The decision to invade Afghanistan was made by the head of the Communist Party, general secretary Brezhnev, and a four-person subcommittee of the fifteen-member Politburo. The Politburo's job, in theory, was to manage the affairs of the Central Committee comprised of national and regional party leaders. The head of state and Politburo member, Aleksei Kosygin, was notably absent when the final decision was made. The Soviet government, as such, did not participate in the decision. Only after the invasion did state agencies swing into action, such as negotiating the terms of the treaty for stationing troops, or the foreign ministry's presentation of the Soviet case to foreign governments and to the United Nations.
That the decision was made by Brezhnev and his Politburo colleagues is not surprising. Article Six of the 1977 USSR Constitution states that "the leading and guiding force of the Soviet society and the nucleus of its political system, of all state and public organizations, is the Communist Party of the Soviet Union. The Communist Party, armed with Marxism-Leninism, determines the general perspectives of the development of society and the course of the home and foreign policy of the USSR, directs the great constructive work of the Soviet people, and imparts a planned, systematic and theoretically substantiated character to their struggle for the victory of communism.”6
The constitution does not define how or who in the Communist Party makes decisions about war and peace, but, since the days of Lenin, they were to be made by the Politburo.
The Central Committee was officially informed (briefed) by the Politburo subcommittee four days after the invasion had taken place (December 31) in a report entitled "About the events in Afghanistan on December 27-28.” The Politburo had instructed its Afghanistan committee to bring decisions to the Central Committee "on a timely basis.” In this case, "timely” meant after the fact.

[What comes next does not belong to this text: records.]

O -2.276 -4.438 -6.662
Zr -4.232 -4.933 -6.273
Zr 2.012 -4.89 -6.301
O 0.063 -5.447 -5.926
O -7.259 0.786 -5.906
O -0.977 0.805 -5.915
O 2.424 -9.335 -5.612
O -4.87 -3.071 -5.578
O 1.395 -3.05 -5.608
Er -0.863 -3.233 -5.439
O -2.418 -1.538 -5.162
O -5.006 0.379 -4.344
Zr -4.25 -1.6 -4.219
Er -1.168 -0.049 -3.843
O -0.069 -1.931 -3.613
O -3.049 -0.605 -2.722

One O vacancy (Er16O47Zr12, charge +2), loosely relaxed in HSE06:
75
Lattice="7.3194 -6.2343 0.0047 7.2576 1.2885 -6.2786 10.5214 4.9459 6.2742" pbc="T T T"
Er 11.705 -3.288 -5.43
O 14.007 -3.17 -5.432
O 10.166 -1.55 -5.123
Zr 14.51 -1.361 -4.611
O 7.581 0.332 -4.342
Zr 8.319 -1.637 -4.216
Er 11.416 -0.049 -3.862
O 12.663 -1.93 -3.593
O 10.334 1.864 -3.575
O 11.301 -4.309 -3.542
O 15.538 -0.828 -2.823
O 9.54 -0.601 -2.711
O 8.352 -2.977 -2.611
O 13.589 3.2 -2.646
Er 8.507 1.241 -2.481
Er 9.406 -4.923 -2.436
Er 14.682 1.317 -2.437
Zr 12.397 -3.292 -2.025
O 6.15 1.183 -2.015
Zr 11.504 2.889 -2.041
O 12.261 0.903 -1.934
O 18.507 0.889 -1.918
O 9.567 2.843 -1.21
O 10.675 -3.401 -1.114
O 15.96 2.807 -1.125
O 13.264 -1.862 -0.841
Er 9.176 -1.683 -0.845
Er 14.384 4.51 -0.835
O 19.422 -1.867 -0.704
Er 15.481 -1.604 -0.745
O 6.937 -1.959 -0.428
O 1.961 0.478 -0.369
O 8.25 0.45 -0.433
O 14.531 0.502 -0.353
O 20.788 0.495 -0.373
Zr 12.554 0.005 -0.017
Zr 18.841 -0.003 0.017
Zr 6.26 0.12 -0.009
Zr 17.794 6.182 0.006
O 4.34 -0.49 0.303
O 10.61 -0.519 0.377
O 16.862 -0.478 0.427
O 23.131 -0.514 0.396
O 5.606 1.917 0.659
O 11.907 1.861 0.663
Er 9.653 1.684 0.842
O 18.205 1.849 0.762
Er 10.679 -4.542 0.864
Er 15.943 1.717 0.868
O 9.186 -2.812 1.093
O 15.407 -2.84 1.131
O 14.373 3.403 1.135
O 12.831 -0.959 1.918
O 6.502 -0.713 1.892
O 19.09 -0.953 1.952
Zr 13.599 -2.907 2.106
Zr 12.544 3.317 2.064
Er 10.414 -1.375 2.432
Er 15.602 4.912 2.436
Er 16.684 -1.359 2.482
O 10.44 2.963 2.649
O 11.494 -3.256 2.693
O 9.308 0.538 2.704
O 16.724 3.053 2.747
O 15.629 0.613 2.751
O 14.782 -1.912 3.573
O 12.621 1.916 3.601
O 13.739 4.34 3.562
Er 13.727 0.043 3.837
Zr 10.512 1.58 4.204
Zr 16.789 1.596 4.219
O 17.56 -0.362 4.373
O 15 1.531 5.186
Er 13.406 3.221 5.424
O 11.148 3.05 5.559

One O vacancy (Er16O47Zr12, charge +1, atomic moments summing to 0.5 μB), loosely relaxed in HSE06:
75
Lattice="7.3194 -6.2343 0.0047 7.2576 1.2885 -6.2786 10.5214 4.9459 6.2742" pbc="T T T"
O 13.94 -3.123 -5.591
Er 11.69 -3.281 -5.442
O 10.14 -1.552 -5.13
Zr 14.535 -1.453 -4.504
O 7.552 0.339 -4.349
Zr 8.308 -1.627 -4.191
Er 11.401 -0.054 -3.85
O 11.331 -4.33 -3.556
O 12.597 -1.943 -3.619
O 10.333 1.875 -3.568
O 15.636 -0.724 -2.8
O 9.507 -0.591 -2.715
O 8.369 -2.99 -2.603
O 13.599 3.204 -2.646
Er 8.452 1.315 -2.471
Er 9.443 -4.916 -2.435
Er 14.691 1.319 -2.436
Zr 12.495 -3.326 -2.069
Zr 11.509 2.883 -2.051
O 6.057 1.009 -1.969
O 12.263 0.903 -1.931
O 18.512 0.9 -1.923
O 9.625 2.832 -1.172
O 10.734 -3.411 -1.122
O 15.967 2.803 -1.119
O 13.217 -1.85 -0.819
Er 9.187 -1.69 -0.842
Er 15.453 -1.653 -0.807
Er 14.388 4.509 -0.839
O 19.436 -1.869 -0.705
O 6.952 -1.957 -0.455
O 1.962 0.485 -0.369
O 8.248 0.471 -0.422
O 14.528 0.493 -0.357
O 20.786 0.491 -0.389
Zr 12.556 -0.006 -0.009
Zr 18.833 -0.008 0.01
Zr 6.269 0.055 -0.006
Zr 17.784 6.195 -0.002
O 4.327 -0.508 0.333
O 10.602 -0.513 0.389
O 16.861 -0.501 0.389
O 23.131 -0.524 0.389
O 5.644 1.871 0.702
O 11.915 1.859 0.674
Er 9.659 1.684 0.835
O 18.207 1.838 0.776
Er 10.704 -4.545 0.857
Er 15.948 1.699 0.868
O 9.189 -2.833 1.096
O 15.407 -2.837 1.12
O 14.376 3.387 1.131
O 12.845 -0.953 1.92
O 19.104 -0.945 1.939
O 6.514 -0.801 1.919
Zr 13.602 -2.915 2.097
Zr 12.544 3.319 2.058
Er 10.395 -1.372 2.445
Er 15.613 4.888 2.441
Er 16.681 -1.357 2.454
O 10.446 2.978 2.643
O 11.502 -3.245 2.688
O 9.313 0.568 2.708
O 15.634 0.603 2.75
O 16.73 3.024 2.757
O 14.791 -1.916 3.569
O 12.617 1.914 3.595
O 13.734 4.329 3.559
Er 13.73 0.043 3.828
Zr 10.514 1.588 4.194
O 17.576 -0.384 4.341
Zr 16.809 1.576 4.258
O 14.982 1.538 5.168
Er 13.399 3.223 5.428
O 11.141 3.062 5.543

The Politburo report notably did not ask the Central Committee for approval of its actions; it was simply a briefing memorandum designed to give Central Committee members appropriate talking points.
The talking points were that the Amin government had brought Afghanistan to a state of crisis. It had removed those who had created the April revolution ("murdering six hundred party members without court approval”). The Amin government had turned to a "more balanced foreign policy,” which included confidential meetings with American agents. The Amin government had tried "to simplify its position by compromising with the leaders of internal counterrevolutionary forces,” including leaders of the "extreme Muslim opposition.” A key talking point was that a reluctant Soviet Union had been invited by an opposition that had united against Amin to "save the fatherland and the revolution” and had complied by sending a "limited contingent of troops.” These troops would withdraw once the April revolution had been saved. In fact, "the wide public masses of Afghanistan welcomed the overthrow of the Amin regime with unconcealed joy and are prepared to support the declared program of the new government.”